A man adds that humans have hearts, suggesting the officers act with compassion as they are taking his livelihood away.
The caption in the video states that the video was captured at a forest reserve in Raub, Pahang yesterday, 4 July.
Photos and other videos circulated online show more than a dozen durian trees lying on a stretch of land with the fruit still attached to the branches.
The incident on Sunday is believed to be the latest conflict in the ongoing bitter land dispute between farmers and the state government.
Following the incident, 18 farmers were arrested by the police
Save Musang King Alliance (SAMKA), a group of durian farmers involved in the legal dispute, said the farmers were taken to the Raub district police headquarters for allegedly trespassing, reported Malaysiakini.
Tras assemblyperson Chow Yu Hui, who was at the scene yesterday, told authorities that the farmers had obtained a stay order by the Court of Appeal, thus allowing them to legally enter the land.
He was later arrested under Section 186 of the Penal Code for obstruction of a public servant in the discharge of his functions.
However, he was released on bail at midnight today, 5 July, but the 18 farmers are still detained. The Vibes reported that the police have received a two-day remand order on them.
They are being investigated under Section 47 of the Forestry Act for entering a "closed forest" without authorisation.
SAMKA said authorities cut down about 200 trees belonging to three farmers on Sunday
However, China Press reported Pahang Forestry Department director Mohd Hizamri Yasin as saying that his personnel did not encroach into the area that was given a stay order by the appellate court as they were merely clearing durian trees planted at the forest reserve.
He stressed that the cleared area was not on the land that is in dispute between the durian farmers and Royal Pahang Durian Resources-PKPP Sdn Bhd (RPDR-PKPP).
In a statement today, DAP secretary-general Lim Guan Eng said that his party will offer legal assistance to the 18 farmers detained.
The heart of the matter began March last year when the Pahang government signed a joint venture with a company said to be linked to Pahang royalty, establishing RPDR-PKPP
According to Malay Mail, farmers have been cultivating the king of fruit at the location for over a decade.

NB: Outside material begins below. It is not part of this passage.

First-principles data

C8H8N4O2S in Cc was studied in r2SCAN+rVV10, where its C11 equals 41.4 GPa, its C12 equals 7.5 GPa, its C13 equals 4.4 GPa, its C22 equals 39.9 GPa, its C23 equals 7.0 GPa and its C33 equals 10.7 GPa.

They tried to apply for the land titles through the proper channels for many years, but were repeatedly rejected by the state government. They were told to vacate their plantations in July last year.
A month later, RPDR-PKPP put forward a legalisation scheme to allow farmers to continue cultivating durians at the land but they had to pay a 'rent' of RM6,000 per acre for the year and an additional levy of up to RM20,000 per acre based on the durians produced.
In January this year, the Court of Appeal granted the farmers a stay against their eviction, reported Free Malaysia Today.
The court ruled that the authorities are not allowed to evict or prevent the farmers from entering their orchards.